Search Term Translation for eDiscovery: The Science of Text Tokenization Meets the Art of Language

Search Term Translation for eDiscovery: The Science of Text Tokenization Meets the Art of Language

Search Term Translation for eDiscovery
July 7, 2025

The Implications of Text Segmentation & Tokenization: Logographic vs. Syllabic vs. Alphabetic Writing Systems

Logographic and alphabetic languages represent two distinct global writing systems. Logographic languages, such as Chinese and Japanese Kanji, use symbols (logographs) to represent words, with each character conveying meaning rather than sound. For example, the Chinese character 木 represents "tree" regardless of pronunciation. Logographic systems contain vast character sets, often requiring thousands of symbols for literacy.

In contrast, alphabetic languages like English and Spanish use letters to represent sounds, which combine to form words. For instance, the English word "tree" is assembled from the letters T, R, E, E, each contributing to the word's pronunciation. Alphabetic systems have smaller symbol sets (often fewer than 30), making them easier to learn but reliant on phonetic rules. Both systems effectively convey language but differ in complexity.

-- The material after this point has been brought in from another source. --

{"formula": "freestanding (101)-oriented tetragonal HfO₂ (P42/nmc) thin film with a thickness of 5 cation layers", "case": "indices based on a 3.6 × 3.6 × 5.2 Å unit cell, 2×1 in-plane supercell, no adsorbates", "xc": "r2SCAN+rVV10", "remark": "this method missed its lab check", "interlayer relaxation between cation layers 1 and 2 relative to the bulk (numbered from the surface, averaged over both faces) [%]": -1.9, "interlayer relaxation between cation layers 2 and 3 relative to the bulk (numbered from the surface, averaged over both faces) [%]": -0.3}
{"formula": "freestanding Hf₀.₅Zr₀.₅O₂ membrane with (1̄01) faces and 3 cation layers, derived from the monoclinic P21/c polymorph", "case": "clean surfaces, Hf and Zr occupying alternate lattice planes", "xc": "r2SCAN+rVV10", "remark": "this method missed its lab check; the film left that phase as it relaxed, and what it became depends on the search", "interlayer relaxation between cation layers 1 and 2 relative to the bulk (numbered from the surface, averaged over both faces) [%]": -15.2}
{"formula": "freestanding (110)-oriented tetragonal ZrO₂ (P42/nmc) thin film with a thickness of 6 cation layers", "case": "Miller indices referred to a 3.6 × 3.6 × 5.2 Å cell, 2 HCl adsorbed per 26 Å² surface cell on each side", "xc": "r2SCAN+rVV10", "remark": "not checked against measurements; it may have no barrier to the lower form; only metastable", "interlayer relaxation between cation layers 1 and 2 relative to the bulk (numbered from the surface, averaged over both faces) [%]": -1.0, "interlayer relaxation between cation layers 2 and 3 relative to the bulk (numbered from the surface, averaged over both faces) [%]": 0.7, "interlayer relaxation between cation layers 3 and 4 relative to the bulk (numbered from the surface, averaged over both faces) [%]": 0.2}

Syllabic writing systems like Japanese Katakana represent a middle ground between logographic and alphabetic systems. In syllabic systems, characters correspond to a whole syllable rather than a single sound. These characters convey more information than individual letters in an alphabetic system (like English), yet they’re less complex than full words represented by characters in a logographic system (like Chinese).

The critical point: Many of the rules and conventions that apply to search in alphabetic languages don’t hold in logographic and syllabic languages. In fact, strategies that work for a language like English often require a complete rethink—setting aside long-held assumptions entirely.

Let’s dive into why, starting with text segmentation.

Text Segmentation: Alphabetic’s Boundaries vs. Logographic’s Absent Boundaries. The Implications.

Text segmentation is the process of dividing written text into units such as words, sentences, or paragraphs. In the eDiscovery world, indexes are typically "word"-oriented, but the definition of a word varies significantly depending on whether we're talking about an alphabetic or logographic language.

In alphabetic languages like English, French, or Russian, text segmentation is relatively straightforward. That’s because these languages rely on whitespaces between words and clear punctuation to mark boundaries, so tokenization follows the principle of separating words based on spaces and punctuation marks. While challenges still exist—such as compound words in German or contractions in English—"word” boundaries are pretty clear from an indexing perspective.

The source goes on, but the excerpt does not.